▶ [TASK STATEMENT]: Below are entries; copy exactly the lines from the one with "[per eV per" through the one with "A: The XPS chemical", both included, and leave out the rest.

[Items from a dataset]
++++++++++
Simulation summary

La2Cu2SbP (space group P-6m2) was studied in DFT (PBEsol), where its bulk modulus equals 93 GPa.
Within r2SCAN meta-GGA, CoNiCu₄ (space group P4/mmm, no. 123) is found to have a DOS within ~0.4 eV of EF of 0.683 states/eV per atom, a spin polarization near the Fermi level of -21.33 %, a maximum phonon frequency at Γ (simulation cell) of 275.2 cm-1 and a largest atomic spin magnetic moment of 1.929 μ_B.
Within HSE06 hybrid DFT, ordered Ge₀.₃Si₀.₇ (space group Imm2, no. 44) is found to have a lattice parameter a of 3.893 angstrom, a cell parameter along the b axis of 3.895 angstrom, a cell length c of 27.54 angstrom, a D_calc of 3.297 g/cm3, an average nearest-neighbor distance of 2.377 angstrom and a shortest bond length from Ge to its first coordination sphere of 2.392 angstrom.
Within MACE-MPA-0 (machine-learned potential), ordered Ti₁.₅Hf₀.₅CN (space group Cmmm, no. 65) (remark: without LO-TO splitting) is found to have a highest optical phonon frequency at Γ of 737 cm-1.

* trigonal Mn₆O in No. 162: PET-OMat-S (machine-learned potential) (remark: doubtful: it relaxed to a cell whose proportions differ from the given one's by over 8%; without LO-TO splitting) highest optical phonon frequency at Γ 302 cm⁻¹
* Ru2CuAl6 in C2/m, C2/m order: OFR2 density of states within about 0.4 eV of the Fermi energy 0.470 states/eV per atom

First-principles data

Formula  Symmetry  System  observed  Theory  Remark  Result
monoclinic ordered Ta0.5Nb0.5As0.25P0.75  C2  ε_[100] = -1%, uniaxial  -  r2SCAN  -  unit-cell edge length a 4.706 angstrom; b 11.55 angstrom; c-axis length 4.754 angstrom; mass per unit volume 9.196 g/cm^3; avg. NN distance rNN 2.530 angstrom; shortest P–neighbor distance in the first coordination shell 2.517 angstrom
orthorhombic zirconium orthosilicate (ZrSiO4)  Cmmm  -  ZrSiO4 (phase not stated): static permittivity = 12.6 (at 1 MHz)  PBE  -  static relative permittivity 33.5
rhombohedral AgBiPI  R3m  -  -  r²SCAN+D4  -  frequency of the lowest Γ-point optical mode (negative values denote imaginary frequencies) 45.16 cm⁻¹
rhombohedral RbTlO2  R-3m  -  -  HSE06@PBE  -  theoretical direct gap Eg,dir 2.195 eV
ordered PtSe0.25S1.75  -  sheet, in-plane εxx = εyy = +2%  -  r2SCAN  doubtful  electron affinity 4.80 eV
rhombohedral ordered Mg0.5Zn0.5SiO3  R3  ε_[11-20] = -3.6%, uniaxial  -  HSE06  -  theoretical direct gap Eg,dir 6.817 eV
tetragonal Sn3CdO4  P4mm  -  -  PBE+D3(BJ)  -  V/N 16.9 Å3/atom
rhombohedral NaCd4P3  R-3m  -  -  PBEsol  -  formation energy per atom -0.15 eV atom⁻¹
CuO  -  sheet, -1.2% uniaxial strain in its plane, at right angles to a shortest lattice vector  -  MACE-MPA-0 (machine-learned potential)  doubtful  energy difference ΔE with respect to the unstrained lattice 1.340 meV atom⁻¹; 2D uniaxial stress σ (positive in tension) -0.954 N/m
ZrSi5C4Ge2  R3  -  -  r2SCAN  -  theoretical energy gap 0.77 eV
tetragonal Na3Fe2F7  I4/mmm  -  -  PBE+U  -  unit-cell edge length a 4.173 angstrom; c-axis length 19.48 angstrom
tellurium-I  -  -  a = 4.46, c = 5.95 Å (trigonal), density = 6.24 g/cm³ (hexagonal (trigonal symmetry), 298 K)  PBEsol  -  unit-cell edge length a 4.297 angstrom; c-axis length 5.950 angstrom; mass per unit volume 6.681 g/cm^3; avg. NN distance rNN 2.904 angstrom; shortest Te–neighbor distance in the first coordination shell 2.904 angstrom; longest Te–X distance (X = first-shell neighbor) 2.904 angstrom
rhombohedral ordered Na0.5Li0.5BiO3  R3  -  -  MACE-MPA-0 (machine-learned potential)  -  V/N 13.1 Å3/atom
trigonal ordered WS1.5Se0.5  P-3m1  -  -  PBE0@PBE  -  theoretical energy gap 1.69 eV
CuTe2Br  -  sheet  -  PBEsol  -  avg. NN distance rNN 2.472 angstrom; thickness excluding van der Waals radii 3.059 angstrom; unit-cell edge length a 5.136 angstrom; b 8.103 angstrom; avg. NN distance at the Br site (2 neighbors) 2.433 angstrom
PtFe  R-3m  -3% biaxial strain in the (0001) plane  unstrained PtFe (P4/mmm): ordered moment = 2.8 μB (for Fe)  optB86b-vdW  not the ground state  mean density of states in a window of roughly ±0.4 eV centred on EF 1.222 states/eV per atom; maximum site-projected spin moment 2.228 μB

{"formula": "monoclinic Ge23SiO48", "sg": "C2", "xc": "r2SCANh", "calculated density [g/cm3]": 4.21, "ΔE vs. competing phases [meV/atom]": 56}
{"formula": "tetragonal Zn2LaPN4", "sg": "I-42m", "xc": "HSE06 with spin-orbit coupling where it matters, over all directions", "conduction-band effective mass [m0]": 0.34}
{"formula": "trigonal YSiTe3", "sg": "P-31m", "xc": "the study of doping limits (r2SCAN+rVV10, against HSE06's band edges)", "n-type dopability limit below the conduction-band minimum (CBM) [eV]": -0.45, "Fermi-level limit for hole doping, measured upward from the top of the valence band [eV]": 0.24}
{"formula": "orthorhombic NiSr2Ge3", "sg": "Fmmm", "xc": "r²SCAN", "shear modulus [GPa]": 42, "E [GPa]": 102}
{"formula": "hexagonal FeTaB", "sg": "P-62m", "xc": "r2SCAN, by a search for non-collinear orders", "total magnetic moment allowing for noncollinear order [μB per formula unit]": 0.00}
{"formula": "hexagonal PbAu2Sb", "sg": "P-6m2", "xc": "r²SCAN", "calculated density [g/cm3]": 12.17, "ΔE vs. competing phases [meV/atom]": 0, "E_coh per atom [eV/atom]": 3.10, "DOS at EF [per eV per atom]": 0.40}
{"formula": "monoclinic Al3Se2S2", "sg": "C2/m", "xc": "r2SCAN+rVV10", "remark": "with most of the surface rearranged", "elongation of the Wulff shape": 1.28, "flatness of the crystal's equilibrium form": 1.19, "Wulff area fraction of the main facet family [%]": 38, "area-weighted mean surface energy from the Wulff construction [J m-2]": 0.289, "energy of formation of a 5 nm nanocrystal [eV/atom]": -0.874, "sphericity (Wulff construction)": 0.88}
{"formula": "YAlO3", "sg": "Pnma", "xc": "the study of doping limits (r2SCAN, against HSE06's band edges)", "n-type dopability limit below the conduction-band minimum (CBM) [eV]": 1.71, "Fermi-level limit for hole doping, measured upward from the top of the valence band [eV]": 0.86}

Q: What does LAK ΔSCF on r²SCAN geometries give for an In atom (with a share of the trapped electrons; neighbours O at 2.15, 2.27 and 2.28 Å; nearest metal In at 3.06 Å; 2.64 Å from the defect) at interstitial H (charge -1; as a hydroxyl; nearest metals Ga at 2.3 Å, Zn at 2.4 Å, In at 2.6 Å, Zn at 2.9 Å and In at 3.0 Å) in low-density a-InGaZnO4 (ρ = 4.75 g/cm³) (remark: not checked against measurements; a learned potential made the glass; metals trap two of the electrons, and in HSE06 such forms are almost never as stable as charge +1; without the cell's charged background, about 0.2 eV higher per unit of positive charge)?
A: The XPS chemical shift ΔEb of the In 3d level relative to its mean in the defect-free film is -0.54 eV.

SevenNet-0 (machine-learned potential) predicts that SrPbTi₂O₆ (strontium lead titanium oxide) (No. 225) (remark: doubtful: the cell and its end members may not have kept one structure) has a mixing energy relative to SrTiO₃ and PbTiO₃ in the Pm3̄m structure of 0.124 meV per atom. PBE+D3(BJ) predicts that a P_{S} center in demicheleite-(I) (BiSI) (1 out of 8) has an a-axis length of 8.426 Å, a length of lattice vector b of 4.161 Å, a c lattice constant of 10.21 Å, an average bond length at the dopant site (3 nearest neighbors) of 2.709 Å and a per-atom volume change ΔV/V_0 of 0.095 %. In the lab, GaP (F-43m) shows a volume of 20.24 Å³/atom (diffraction). PET-MAD-S 1.6 (machine-learned potential) predicts that cubic GaP has a volume per atom of 20.2 Å³ per atom. DFT-PBE gives the (111) delta-TiH₂ surface (No. 225) (7.7 Å thin film) a surface energy γ of 1.30 J m⁻². DFT-PBE predicts that TiWN (titanium tungsten nitride) (No. 156) has a volume per atom of 12.3 Å³ per atom. rev-vdW-DF2 gives a 2D sheet of ordered SnS₀.₅Se₀.₅ (No. 26) (N = 2 layers) an orientationally averaged effective hole mass (harmonic average) of 0.289 m_0. DFT-PBE gives the (112̄0) WSiC₂ surface (No. 160) (7.8 Å thin film) a mean nearest-neighbour (NN) spacing of 1.897 Å, a slab thickness d between the centres of the outermost atoms of 6.526 Å and a minimum distance between any two atoms of 1.807 Å. DFT-PBE gives the (100) ordered Hf₀.₅Zr₀.₅O₂ surface (No. 65) (6.9 Å thin film) an IP of 7.31 eV. DFT-PBEsol gives a V_{O}⁰ center in KYOS (No. 25) (32-atom supercell) a largest displacement magnitude among host-lattice atoms of 0.216 Å. DFT (LDA) gives ordered Sc₀.₅In₀.₅N (No. 123) a volume per atom of 11.7 Å³ per atom. DFT (LDA) gives a sheet of BN (P-6m2) (4 layers) a cleavage energy of 0.34 J m⁻². Experimentally, BiPd (P63/mmc) has a volume of 22.04 Å³/atom (diffraction). PET-MAD-S 1.6 (machine-learned potential) gives the Bi-Pd compound BiPd (No. 194) a volume per atom of 22.6 Å³ per atom. DFT (LDA) gives a sheet of Hf3TiS8 (P-3m1) (1 layer) an IP of 6.35 eV. MS2 gives the (100) surface of ZrPtGe2 (Pmn21) (4.1 Å film) (remark: doubtful: it includes the strain energy of another functional's geometry) a surface energy γ of 1.36 J m⁻². Experimentally, SiO2 (amorphous) has an electron affinity of 0.9 eV (300 K, approximate). DFT (LDA) gives the (001) alpha-cristobalite SiO₂ surface (No. 96) (5.2 Å thin film) an electron affinity χ of 4.54 eV. LAK gives a (010)-oriented surface of Sr₃P₄ (strontium phosphide) (No. 43) (12.9 Å thin film) an electron affinity χ of 2.16 eV.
{"formula": "(0001)-oriented rhombohedral Pb2BiTe4 surface", "sg": "R-3m", "xc": "r2SCAN+rVV10", "work function [eV]": 5.62}
{"formula": "MoAs2S", "sg": "P-1", "case": "(101) surface", "xc": "r2SCAN+rVV10", "work function [eV]": 4.79}
{"formula": "(010)-oriented monoclinic Ni2PtSi6 surface", "sg": "C2/c", "case": "spin polarization neglected", "xc": "r2SCAN", "work function [eV]": 4.61}
{"formula": "(001)-oriented tetragonal MgHfPt5 surface", "sg": "P4/mmm", "xc": "r2SCAN", "work function [eV]": 3.22}
{"formula": "(210)-oriented orthorhombic LuNiGe surface", "sg": "Pnma", "case": "spin polarization neglected", "xc": "r2SCAN", "work function [eV]": 4.02}
{"formula": "(010)-oriented orthorhombic IrSiP surface", "sg": "Pmn21", "xc": "r2SCAN", "work function [eV]": 5.46}
{"formula": "(100)-oriented cubic RhPtP surface", "sg": "F-43m", "xc": "r2SCAN", "work function [eV]": 5.22}
{"formula": "tetragonal iron monoaluminide (FeAl)", "sg": "P4/mmm", "case": "(101) slab", "xc": "r2SCAN", "work function [eV]": 4.67}
{"formula": "(12-32)-oriented rhombohedral Sc2WAl3 surface", "sg": "R-3m", "xc": "r2SCAN", "work function [eV]": 3.82}
{"formula": "(110)-oriented cubic Rh2ZnGe surface", "sg": "Fm-3m", "xc": "r2SCAN", "work function [eV]": 4.92}
{"formula": "TaAu12", "sg": "Im-3", "case": "(111) surface", "xc": "r2SCAN", "work function [eV]": 5.08}
{"formula": "(11-20)-oriented trigonal Fe2Rh3Zn surface", "sg": "P-3m1", "xc": "r2SCAN", "work function [eV]": 4.72}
crystal	symmetry	functional	result
Mg$_3$FeO$_4$	C2/m	r²SCAN+U	D$_{calc}$ 4.19 g/cm^3; energy above the convex hull of competing phases 11 meV per atom
Cd$_2$NiOsO$_6$	P2$_1$/c	DFT-r2SCAN	D$_{calc}$ 8.50 g/cm^3; cohesive energy 4.37 eV atom⁻¹; N(E$_F$) 0.327 per eV per atom
Yb2VO4	Pbca	r²SCAN+U	D$_{calc}$ 8.82 g/cm^3; energy above the convex hull of competing phases -6 meV per atom; N(E$_F$) 1.22 per eV per atom
NHCl$_4$	P$\bar{1}$	r²SCAN+D4	D$_{calc}$ 2.12 g/cm^3
MgAl$_2$S$_4$	I$\bar{4}$	r²SCAN+rVV10	D$_{calc}$ 2.25 g/cm^3; energy above the convex hull of competing phases 22 meV per atom; cohesive energy 4.48 eV atom⁻¹
C15 TiFe2	Fd-3m	DFT-r2SCAN	D$_{calc}$ 6.66 g/cm^3; energy above the convex hull of competing phases -64 meV per atom; cohesive energy 4.89 eV atom⁻¹; N(E$_F$) 0.70 per eV per atom
K$_2$Ra$_2$V$_3$F$_{12}$	I4/mmm	r²SCAN+rVV10	D$_{calc}$ 5.35 g/cm^3; energy above the convex hull of competing phases -9 meV per atom; cohesive energy 5.06 eV atom⁻¹
TiGa	I4$_1$/amd	DFT-r2SCAN	D$_{calc}$ 6.18 g/cm^3; cohesive energy 4.25 eV atom⁻¹; N(E$_F$) 0.36 per eV per atom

We ran HSE06 on r2SCAN geometries on an O atom (bonded to 1 In and 3 Zn at 2.00 to 2.12 Å) in indium zinc oxide (amorphous, 1 In per 3 Zn) (pristine, quenched model 4) (remark: such values missed their lab check; a learned potential made the glass; the sign means little, as η is near 1) and found that its nuclear quadrupole coupling constant C_Q of ¹⁷O is 1.39 MHz.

DFT results

formula; method; remark; log₁₀ of the charge carried by compensating defects in e per cm³
Li-doped SnO (10^19.15 cm⁻³) grown at 540 °C with an anion share of 1; VASP (PBEsol); an upper limit; 12
zinc-doped GaP with a dopant concentration of 10^17.2 cm⁻³, annealed at 500 °C after growth at 900 °C, an anion share of 0.3 and a hydrogen partial pressure of 10^−2 bar; our DFT code (r2SCAN); an upper limit; 12
Li-doped ZnTe (10^17.25 cm⁻³) grown at 600 °C with an anion share of 1; our DFT code (r2SCAN); an upper limit; 12
Nb-doped MoSe2 (10^20.6 cm⁻³) grown at 1100 °C with an anion share of 0.8; HSE06 defect energies with mass action; an upper limit; 12
Si with 10% Ge, doped with 10^19.55 cm⁻³ B, grown at 650 °C; VASP (PBEsol); an upper limit; 12
Nb-doped WS2 (10^20.55 cm⁻³) grown at 1100 °C with an anion share of 0.88; our DFT code (r2SCAN); an upper limit; 12
Ta-doped WSe2 (10^17.1 cm⁻³) grown at 1100 °C with an anion share of 0.3; VASP (PBEsol with hybrid band edges); an upper limit; 12
GaAs–GaP alloy (40% GaP) doped with Be to 10^15.4 cm⁻³ and grown at 600 °C at anion share 0.7; our DFT code (r2SCAN); an upper limit; 12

formula  space group  theory  remark  highest phonon wavenumber at q = 0 (without LO–TO splitting) [cm-1]
GaInSc4La2N8  Cmmm, No. 65  SevenNet-0 (machine-learned potential)  without LO-TO splitting  657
++++++++++
▶ [YOUR SOLUTION]:
{"formula": "hexagonal PbAu2Sb", "sg": "P-6m2", "xc": "r²SCAN", "calculated density [g/cm3]": 12.17, "ΔE vs. competing phases [meV/atom]": 0, "E_coh per atom [eV/atom]": 3.10, "DOS at EF [per eV per atom]": 0.40}
{"formula": "monoclinic Al3Se2S2", "sg": "C2/m", "xc": "r2SCAN+rVV10", "remark": "with most of the surface rearranged", "elongation of the Wulff shape": 1.28, "flatness of the crystal's equilibrium form": 1.19, "Wulff area fraction of the main facet family [%]": 38, "area-weighted mean surface energy from the Wulff construction [J m-2]": 0.289, "energy of formation of a 5 nm nanocrystal [eV/atom]": -0.874, "sphericity (Wulff construction)": 0.88}
{"formula": "YAlO3", "sg": "Pnma", "xc": "the study of doping limits (r2SCAN, against HSE06's band edges)", "n-type dopability limit below the conduction-band minimum (CBM) [eV]": 1.71, "Fermi-level limit for hole doping, measured upward from the top of the valence band [eV]": 0.86}

Q: What does LAK ΔSCF on r²SCAN geometries give for an In atom (with a share of the trapped electrons; neighbours O at 2.15, 2.27 and 2.28 Å; nearest metal In at 3.06 Å; 2.64 Å from the defect) at interstitial H (charge -1; as a hydroxyl; nearest metals Ga at 2.3 Å, Zn at 2.4 Å, In at 2.6 Å, Zn at 2.9 Å and In at 3.0 Å) in low-density a-InGaZnO4 (ρ = 4.75 g/cm³) (remark: not checked against measurements; a learned potential made the glass; metals trap two of the electrons, and in HSE06 such forms are almost never as stable as charge +1; without the cell's charged background, about 0.2 eV higher per unit of positive charge)?
A: The XPS chemical shift ΔEb of the In 3d level relative to its mean in the defect-free film is -0.54 eV.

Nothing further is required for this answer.